* **WHAT YOU HAVE TO DO**
Write out again only the lines that run from the start of the entries to the line containing "Task: estimate the DFT-r2SCAN", both included.

Saved data entries

Computed values

Task: estimate the ωB97X-D3(BJ) result for gaseous Cd(OH)2⁺ (doublet, cation of: dihydroxocadmium).
Answer: Hirshfeld charge q(Cd) 0.91 e, minimum Hirshfeld fragment charge q(OH) of one hydroxo ligand -0.19 e, highest Hirshfeld charge on an OH ligand 0.28 e, Cd Hirshfeld spin population 0.02, lowest Hirshfeld spin population among the hydroxide ligands 0.01 and max Hirshfeld ρ_spin (one OH ligand) 0.97

Q: What does ωB97X-D3(BJ) give for gaseous CdF⁺ (singlet, cation of: cadmium monofluoride)?
A: The Hirshfeld charge q(Cd) is 1.27 e and the Hirshfeld charge q(F) is -0.27 e.

Q: What does ωB97X-D3(BJ) give for gaseous CdMe2 (name: dimethylcadmium)?
A: The Hirshfeld charge q(Cd) is 0.51 e and the net Hirshfeld charge of each methyl (CH3) ligand is -0.25 e.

Q: What does rev-vdW-DF2 give for the band of the Hf-N stretch of N bonded to two C and Hf (mixed with the rock of CH3 bonded to N; one mode per cell) at the reacting site before the step O-Hf(C5H5)(NMe2)2* → O-HfH(C5H5)(NMe2)* + MeN=CH2 (earlier: HfCp(NMe2)3 binds at O-H and loses NMe2 as HNMe2) on hydroxylated (101) face of α-cristobalite SiO<sub>2</sub> with 4.9 OH nm⁻² present as single silanols (1.6 nm² cell) (remark: such values missed their lab check in r2SCAN+rVV10)?
A: The harmonic vibrational frequency is 532 cm^-1.

Task: estimate the DFT-r2SCAN result for the O<sub>i</sub>-Al<sub>Si</sub> complex in c-silicon (charge -1, C1 but nearly Cs symmetry, local vibrational mode: the 2nd highest of 2).
Answer: harmonic frequency 611 cm^-1, harmonic wavenumber for a supercell of 64 lattice sites with single-k-point sampling 625 cm^-1, harmonic vibrational frequency with ¹⁸O substituted for ¹⁶O at the defect O atom 608 cm^-1 and harmonic frequency with one ²⁸Si atom 1.59 Å from the defect's O replaced by ³⁰Si 603 cm^-1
Computed values

PtO [Pmmm] | r2SCAN | volume: 13.2 Å^3/atom [observed: PtO (P42/mmc): volume 12.34 Å³/atom (diffraction)]
Ti2RuO6 [I4_1/amd] | r2SCAN | ΔH_f: -2.51 eV per atom
ordered Mg0.5Cd0.5O(100) [I4_1/amd] | r2SCAN | ionisation energy: 4.62 eV
Sr3Ti2TcO9 [P-3m1] | r2SCAN+U | magnetization M: 0.00 μB per atom
PdB3 [P-1] | r2SCAN | calculated density: 6.27 g/cm³ | energy above the lowest-energy combination of other phases: 86 meV per atom | atomization energy per atom: 5.69 eV per atom | DOS(E_F): 0.12 per eV per atom
Zn3NiTe5 [P3] | r2SCAN+rVV10 | ΔH_f: -0.40 eV per atom
HfSiO4 [I41/amd] | PBE0 | theoretical band gap E_g: 8.01 eV [observed: HfSiO4 (amorphous): band gap 6.0 eV]
orthorhombic CoP | PBEsol | logarithmic average phonon frequency ω_log: 27.1 meV | λ_ep⟨(ħω)²⟩: 272 meV²
BiTa2S7 [I4/mcm] | r2SCAN+rVV10 | calculated density: 7.20 g/cm³ | energy above the lowest-energy combination of other phases: 353 meV per atom | atomization energy per atom: 4.60 eV per atom | DOS(E_F): 0.37 per eV per atom
SrMnGa2O6 [I4_1/a] | r2SCAN+U | volume: 13.7 Å^3/atom
Ba4CuInBi4 [Pna2_1] | r2SCAN | calculated density: 6.54 g/cm³ | energy above the lowest-energy combination of other phases: 61 meV per atom | atomization energy per atom: 3.22 eV per atom | DOS(E_F): 0.01 per eV per atom
Sn3O5Te [P-1] | r2SCAN+rVV10 | ΔH_f: -1.62 eV per atom
VSb3S6 [P2_1/m] | r2SCAN+rVV10 | theoretical smallest valence-to-conduction band separation at the same k-point: 0.46 eV
In2Se3 [Cm] | r2SCAN+rVV10 | volume: 26.0 Å^3/atom [observed: In2Se3 (R-3m): volume 27.85 Å³/atom (diffraction)]
K2NiF4-type Ca2SiO4 | r2SCAN | electronic contribution to the dielectric constant from r2SCAN: 3.50
HfRuTaO7 [P2/c] | r2SCAN+rVV10 | magnetization M: 0.00 μB per atom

* **ANSWER TO THE EXERCISE**
Computed values

Task: estimate the ωB97X-D3(BJ) result for gaseous Cd(OH)2⁺ (doublet, cation of: dihydroxocadmium).
Answer: Hirshfeld charge q(Cd) 0.91 e, minimum Hirshfeld fragment charge q(OH) of one hydroxo ligand -0.19 e, highest Hirshfeld charge on an OH ligand 0.28 e, Cd Hirshfeld spin population 0.02, lowest Hirshfeld spin population among the hydroxide ligands 0.01 and max Hirshfeld ρ_spin (one OH ligand) 0.97

Q: What does ωB97X-D3(BJ) give for gaseous CdF⁺ (singlet, cation of: cadmium monofluoride)?
A: The Hirshfeld charge q(Cd) is 1.27 e and the Hirshfeld charge q(F) is -0.27 e.

Q: What does ωB97X-D3(BJ) give for gaseous CdMe2 (name: dimethylcadmium)?
A: The Hirshfeld charge q(Cd) is 0.51 e and the net Hirshfeld charge of each methyl (CH3) ligand is -0.25 e.

Q: What does rev-vdW-DF2 give for the band of the Hf-N stretch of N bonded to two C and Hf (mixed with the rock of CH3 bonded to N; one mode per cell) at the reacting site before the step O-Hf(C5H5)(NMe2)2* → O-HfH(C5H5)(NMe2)* + MeN=CH2 (earlier: HfCp(NMe2)3 binds at O-H and loses NMe2 as HNMe2) on hydroxylated (101) face of α-cristobalite SiO<sub>2</sub> with 4.9 OH nm⁻² present as single silanols (1.6 nm² cell) (remark: such values missed their lab check in r2SCAN+rVV10)?
A: The harmonic vibrational frequency is 532 cm^-1.

Task: estimate the DFT-r2SCAN result for the O<sub>i</sub>-Al<sub>Si</sub> complex in c-silicon (charge -1, C1 but nearly Cs symmetry, local vibrational mode: the 2nd highest of 2).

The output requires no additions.